Task brief:
Use the email about bug 907829 to answer these questions.
1. On what date was the message sent?
2. According to the quoted text, what do "we" ship to "our users", and what is not shipped as part of the distribution?
3. What amount of RAM does the quoted text give as one that a package may "require" to build without this being a bug?

Bug#907829: p4est: FTBFS on single CPU machines
Adrian Bunk
bunk at debian.org
Tue Oct 2 21:55:35 BST 2018
On Tue, Oct 02, 2018 at 09:43:39PM +0200, Santiago Vila wrote:
> On Sun, Sep 30, 2018 at 11:49:26PM +0300, Adrian Bunk wrote:
>
> > Noone disagrees that these are bugs.
>
> True, but you seem to consider them second-class FTBFS bugs.
>
> However, it is not "just a bug", which is how you seem to paint it.
>
> It is a FTBFS bug, possibly the worst kind of bug a package may have,
> the kind of bug that should never be present in a stable release.
> That's why we consider FTBFS bugs as serious, to ensure that a stable
> release does not have any such bugs.
>
> You seem to think that it's fine to require a "must build" only in
> buildd.debian.org, but you do not realize that doing so is like having
> an implicit "build-depends: buildd.debian.org".
>
> We ship Debian packages to our users, but we do not ship
> buildd.debian.org as part of the distribution.
>
> So, we can't honestly say that "packages build from source" if they
> only build ok in buildd.debian.org, which is the reason buildd.debian.org
> should not be the "standard" to measure if a package builds or not.
>
> And that's precisely why we invented build-depends, to make the builds
> reproducible for everybody (reproducible as in "every time I try to
> build the package, the package is built"), not just reproducible in
> buildd.debian.org.
>
> But now, in a stable release, we can't even have the assurance that
> the package will build, because in addition to build-depends, the
> build machine is now supposed to be a clone of buildd.debian.org in
> every sense.
>
> Why in earth do we want build-depends, then, if not to ensure that the
> packages will build for everybody?
>...
> I was just talking in a completely general sense, i.e. it is not a bug
> for a package to "require" 4 GB of RAM to build (I mean "require" as
> in "it builds with 4 GB but it does not build with 3 GB"). I would
> hope that we agree on that.
>...
There would be some logic behind your reasoning if you would apply the
same standards you have for CPU usage to packages that FTBFS due to low
amount of RAM.

Given information:
With HSE06 hybrid DFT, we obtain for a Hf vacancy in monoclinic hafnia (M_tot = 1 μ_B at q = -1, M_tot = 0 μ_B at q = -2, metastable state at q = -2) (remark: one charge is never the lowest (negative U); one vibration describes it poorly; such barriers missed their lab check, and real ones can be far lower) a classical e⁻ capture barrier (CCD curve crossing, q_initial = -1) of 0.56 eV and an activation barrier for capture of an electron at charge -1, Marcus model of 0.29 eV.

Exercise answer:
1. The message was sent on Tuesday, October 2, 2018.
2. Debian packages are shipped to users, but buildd.debian.org is not shipped as part of the distribution.
3. The amount given is 4 GB of RAM.